FIG. 27 is a diagram showing a circuit structure of a shift register, in accordance with some embodiments of the present disclosure. Referring to FIG. 27 , the output terminal OUT 1 of the shift register Q 2 shown in FIG. 25 may be connected in series with an output control sub-circuit U. The output control sub-circuit U inverts the signal output by the output terminal OUT 1 , and then transmits the inverted signal through an output terminal OUT 2 . The output control sub-circuit U includes a transistor T 40 , a transistor T 41 , a transistor T 42 , a transistor T 43 , a transistor T 44 , and a capacitor C 9 . The circuit of the shift register Q 2 shown in FIG. 27 may be driven according to the timing shown in FIG. 26 .

With continued reference to the pixel driving circuit 100 shown in FIG. 10 , the second reset signal terminal Reset 2 may be the signal terminal EM 2 . The signal terminal EM 2 and the enable signal terminal EM 1 are inverted. Based on this, the output terminal OUT 1 of the shift register Q 2 shown in FIG. 27 may be coupled to the signal terminal EM 1 , the output terminal OUT 2 may be coupled to the signal terminal EM 2 . In this case, the output terminal OUT 1 of the shift register Q 2 may be used for providing the signal for the signal terminal EM 1 , and the inverted signal may be transmitted to the signal terminal EM 2 through the output terminal OUT 2 . Therefore, there is no need to provide a gate driving circuit that is used for providing the control signal for the signal terminal EM 2 , which may facilitate the internal layout of the display panel 200 and the narrow bezel of the display panel 200 .

Alternatively, the output terminal OUT 1 may be coupled to the signal terminal EM 2 , and the output terminal OUT 2 may be coupled to the enable signal terminal.

It will be noted that, the present disclosure is described by taking the output control sub-circuit U shown in FIG. 27 as an example, in some other embodiments, other circuits that can implement the inversion effect may be adopted, which is not limited in the present disclosure.

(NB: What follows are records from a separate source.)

At the r2SCAN+U level, Rb3VOF5 (I4mm, no. 107) shows a closest V–O contact distance of 1.65 Å, a closest V–F contact distance of 1.93 Å and a closest Rb–F contact distance of 2.59 Å.
According to DFT-r2SCAN, K2Cr2PuS6 (C2/m, no. 12) has a closest Cr–S contact distance of 2.44 Å, a closest Pu–S contact distance of 2.68 Å and a closest K–S contact distance of 3.12 Å.
At the r2SCAN+U+rVV10 level, FeSn2F6 (P-1, no. 2) shows a closest Fe–F contact distance of 2.02 Å and a closest Sn–F contact distance of 2.21 Å.
According to r2SCAN+rVV10, LaTbNBr3 (C2/m, no. 12) has a closest Tb–N contact distance of 2.24 Å, a closest La–N contact distance of 2.44 Å, a closest Tb–Br contact distance of 2.92 Å and a closest La–Br contact distance of 3.03 Å.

First-principles data

[MACE-MPA-0+D3(BJ) (machine-learned potential)] theta-Al2O3 (space group C2/m), (001) surface, 21.9 Å film: specific surface energy = 1.75 J m⁻²; vs observed: Al2O3 (phase not stated): mean surface energy 0.905 J/m² (polycrystal)
[DFT (PBE)] Nb2AsP (space group Imm2), (010) surface, 5.1 Å film (remark: doubtful: it includes the strain energy of another functional's geometry): specific surface energy = 2.49 J m⁻²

Calculated properties

crystal & space group & theory & result \\
\hline
Y$_{3}$Zn$_{8}$Ga$_{3}$ & Immm & r2SCAN & (ρλ)_max (worst transport axis) 26.8 ×10⁻¹⁶ Ω m² \\
La$_{2}$MgNbO$_{6}$ & P2$_{1}$/c & HSE06 & calculated lowest direct bandgap 1.68 eV \\
Sc$_{2}$Pd$_{6}$Al & R$\bar{3}$m & r2SCAN & ħω_p 4.79 eV; root-mean-square Fermi velocity 6.91 ×10⁵ m/s; figure of merit ρ$_{0λ}$ 15.3 ×10⁻¹⁶ Ω m²; minimum plasma frequency 3.83 eV; largest principal value of ω$_{p}$ 6.28 eV; resistivity scaling figure of merit ρλ for the best axis 9.06 ×10⁻¹⁶ Ω m² \\
Sr$_{2}$Bi$_{3}$V$_{3}$O$_{14}$ & P$\bar{1}$ & r2SCAN & electron DOS effective mass 5.2 m₀; effective density of states in the conduction band at 300 K 3e+20 cm⁻³; ΔE to next CB 0.00 eV; hole eff. mass 5.4 m₀; hole density-of-states effective mass 6.6 m₀; effective density of states in the valence band at 300 K 4.2e+20 cm⁻³ \\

The foregoing descriptions are merely specific implementation manners of the present disclosure, but the protection scope of the present disclosure is not limited thereto. Any changes or replacements that a person skilled in the art could conceive of within the technical scope of the present disclosure shall be included in the protection scope of the present disclosure. Therefore, the protection scope of the present disclosure shall be subject to the protection scope of the claims.